Incident Summary:
On October 11, 2017, the GeorgiaVIEW Online Learning QPROD environment began experiencing periodic disruptions of service due to high CPU usage and application errors. This negatively impacted performance for USG Institutions accessing their instances of D2L hosted on our server. These disruptions include the following dates and times:
-October 11, between 10:30 a.m. and 12:47 p.m.
-October 18, between 10:32 a.m. and 12:41 p.m.
-October 24, between 10:18 a.m. and 3:52 p.m.
-October 24, between 7:54 p.m. and 11:01 p.m.
-October 25, between 3:02 p.m. and 5:01 p.m.
-October 26, between 10:51 a.m. and 12:46 p.m.

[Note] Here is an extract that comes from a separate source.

DFT results

Na<sub>3</sub>Ba<sub>3</sub>As<sub>2</sub>P (P-62m) by r2SCAN+rVV10 → n(P 3p) per atom summed over filled states 4.8, VBM-referenced center of mass of the occupied P 3p partial DOS -1.28 eV
Mg<sub>2</sub>TeS<sub>4</sub> (Fdd2) by r²SCAN → n(Te 5s) per atom summed over filled states 1.9, VBM-referenced center of mass of the occupied Te 5s partial DOS -11.46 eV, n(Te 5p) per atom summed over filled states 3.0, n(S 3p) per atom summed over filled states 5.0, VBM-referenced center of mass of the occupied S 3p partial DOS -2.66 eV
La<sub>2</sub>HfCo (Pnma) by r²SCAN → n(Co 3d) per atom summed over filled states 7.9, band center ε_3d − E<sub>F</sub> of occupied Co states -1.81 eV
Sr2AgZn3Ge4 (P-4m2) by r²SCAN → n(Ag 4d) per atom summed over filled states 9.8, band center ε_4d − E<sub>F</sub> of occupied Ag states -5.09 eV, n(Zn 3d) per atom summed over filled states 10, band center ε_3d − E<sub>F</sub> of occupied Zn states -7.55 eV, n(Ge 4s) per atom summed over filled states 1.7, band center ε_4s − E<sub>F</sub> of occupied Ge states -8.35 eV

In response to each disruption, ITS and the vendor (D2L) successfully restored the system to normal operation.
Because we recognize that interruptions of GeorgiaVIEW service impact institutions across the state, we are communicating this post-outage analysis of what occurred and the measures being taken to address the factors resulting in this incident.
Incident Cause:
Ongoing, joint investigations between ITS and D2L Support have discovered an application query that occasionally results in a bad query plan being executed. This bad query resulted in significant spikes in CPU utilization which significantly decreased system performance and application errors which impacted system availability.
Incident Response Measures:
On October 26, 2017, D2L instituted a technical fix that ensures a valid query plan remains in place on QPROD. This fix will remain in place as D2L develops a code-based solution to address the underlying issue. This solution will be deployed into production at a future date. Additional information regarding the deployment schedule will be communicated to GeorgiaVIEW customers as they become available.
In addition to working with D2L, we are also reviewing internal ITS processes to improve internal/external communications and reduce incident response times.